The work can be dangerous. At Otishi National Park, also in Peru, cartels are said to have paid locals to cut and burn down the forests. Seven policemen opposed to people growing coca within park boundaries were reportedly slain. Efforts are also underway in Peru to combat coca trafficking and illegal logging in the Sierra del Divisor within the Amazon.

In Belize, Jon Ramnarace, hired as director of marine protection for Turneffe Atoll Sustainability Association, was murdered, along with his brother late last year. A recent Global Conversation hire, he previously worked for the Wildlife Conservation Society where he developed a national training program for rangers to use software, as well as aerial and underwater drones for surveillance to conserve marine and land resources.

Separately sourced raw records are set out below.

compound; space group; case; method; remark; result; experiment
TiSn₂S₆; -; 2D form; GGA-PBE; -; "calculated widest gap near the Fermi level 0.613 eV; calculated gap between filled and empty levels 0.613 eV"; -
cubic Zn₄SeS₃; P4̄3m; neutral S monovacancy, 32-atom host supercell; GGA-PBEsol; -; "calculated widest gap near the Fermi level 1.833 eV; calculated gap between filled and empty levels 1.833 eV"; -
Ga3AlN4; Cmm2; neutral Al vacancy, under +1% of biaxial strain in the (110) plane, 32-atom cell; HSE06@PBE; -; "calculated widest gap near the Fermi level 1.824 eV; calculated gap between filled and empty levels 0.961 eV; net spin moment of the cell 3 μB; largest spin moment on one atom 0.227 μB"; Al0.25Ga0.75N (alloy, amorphous): optical gap 4.1 eV (film, from transmission cutoff near 300 nm, UV-visible transmission)
monoclinic Sn₄S₇Se; Cm; -; HSE06; -; "calculated widest gap near the Fermi level 1.743 eV; calculated gap between filled and empty levels 1.743 eV"; -
monoclinic HfSi₃O₈; C2/m; N substituting for O (site 1 of 3), doped with 6.25% nitrogen; HSE06@PBE; doubtful; calculated widest gap near the Fermi level 3.377 eV; -
tetragonal ZrGeO₄; P4/nbm; -; LDA; -; "calculated widest gap near the Fermi level 3.422 eV; calculated gap between filled and empty levels 3.422 eV"; -
rhombohedral MgZnO₂; R3m; Ga substituting for Zn, +3% (0001) biaxial strain ({111} of the parent cubic lattice), 1 out of 7 replaced; GGA-PBE; -; "calculated widest gap near the Fermi level 1.471 eV; calculated gap between filled and empty levels 0.000 eV"; Mg0.5Zn0.5O (alloy): band gap 4.5 eV (film, metastable solid solution)
monoclinic Ga₂TeSe; Cm; I substituting for Te (site 2 of 3), substitution level 1/9; PBE+D3(BJ); -; "calculated widest gap near the Fermi level 0.798 eV; calculated gap between filled and empty levels 0.000 eV"; GaTe0.5Se0.5 (alloy, monoclinic, C2/m): band gap 1.8 eV (nanostructure, photoluminescence)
{"formula": "SrZn2N2", "sg": "P-3m1", "case": "electrons", "xc": "HSE06 with spin–orbit coupling", "thermoelectric power (TEP) at 300 K with doping of 1e+18 per cubic centimetre [uV/K]": -263, "thermoelectric power (TEP) at 300 K with doping of 1e+19 per cubic centimetre [uV/K]": -100, "thermoelectric power (TEP) at 300 K with doping of 1e+20 per cubic centimetre [uV/K]": -27}
{"formula": "1T-SnSeS", "case": "p-type transport", "xc": "r²SCAN with spin–orbit coupling", "remark": "The undoped crystal's own electrons and holes change the coefficient by 10 μV/K or more up to 10¹⁸ per cm³ at 900 K, and the second set's often at heavier doping and lower temperature too. Those values hang on the gap, and on giving electrons and holes the same relaxation time. r2SCAN usually makes a gap too narrow. HSE06 gives these bands a gap of 1.48 eV", "thermoelectric power (TEP) at 300 K with doping of 1e+18 per cubic centimetre [uV/K]": 569, "thermoelectric power (TEP) at 300 K with doping of 1e+19 per cubic centimetre [uV/K]": 375, "thermoelectric power (TEP) at 300 K with doping of 1e+20 per cubic centimetre [uV/K]": 210, "thermoelectric power (TEP) at 300 K with doping of 1e+21 per cubic centimetre [uV/K]": 89}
Computed values

At the PBEsol level, WP(11-20) (P-6m2) (thickness t = 11.3 Å) shows a mean distance to the nearest neighbour of 2.424 Å, a distance between the film's outermost nuclei of 10.04 Å and a shortest distance between two atoms of 2.364 Å.

At the PBE level, the (001) surface plane of stishovite (SiO2) (thickness t = 5.4 Å) shows a mean distance to the nearest neighbour of 1.682 Å and a shortest distance between two atoms of 1.682 Å.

“Unfortunately, greed and criminals took his life right when he was taking a leading role at TASA,” said Morgan.

While parks in the United States are supported by police, including NPS law enforcement officers as well as local police and the FBI, parks abroad often are not. Morgan believes the NPS needs to step in and lend a helping hand.

“We are always talking about conserving our planet. These countries have the forest. We are not giving them anything to protect themselves. We (Global Conservation) are providing what the U.S. government should provide — staff, transportation and improved protective management,” he said.

“Major untapped potential” at the National Park Service could provide the foreign assistance currently lacking — almost no foreign aid spending helps developing countries in sustainable community development and national park protection, said Morgan.

He believes the Park Service's efforts abroad could effectively provide jobs, keep parklands and forests intact, conserve endangered species, and sequester carbon critical to addressing climate change.

“We should take our model – the gold standard – and replicate it around the world to save the planet,” Morgan said.

In response, the Park Service said in an email that it would not comment on a specific organization’s proposal. But Maria Cavins, a public affairs specialist with the Park Service, said the agency “cooperates with partners to extend the benefits of natural and cultural resource conservation and outdoor recreation throughout this country and the world.” 

The Park Service’s Office of International Affairs has a staff of six and a $1.2 million annual budget. The office works internationally — usually at the request of and funded by countries, organizations, and other federal agencies. The agency has “influenced the development of park systems in nearly every country in the world,” according to Fiscal Year 2023 Budget Justifications.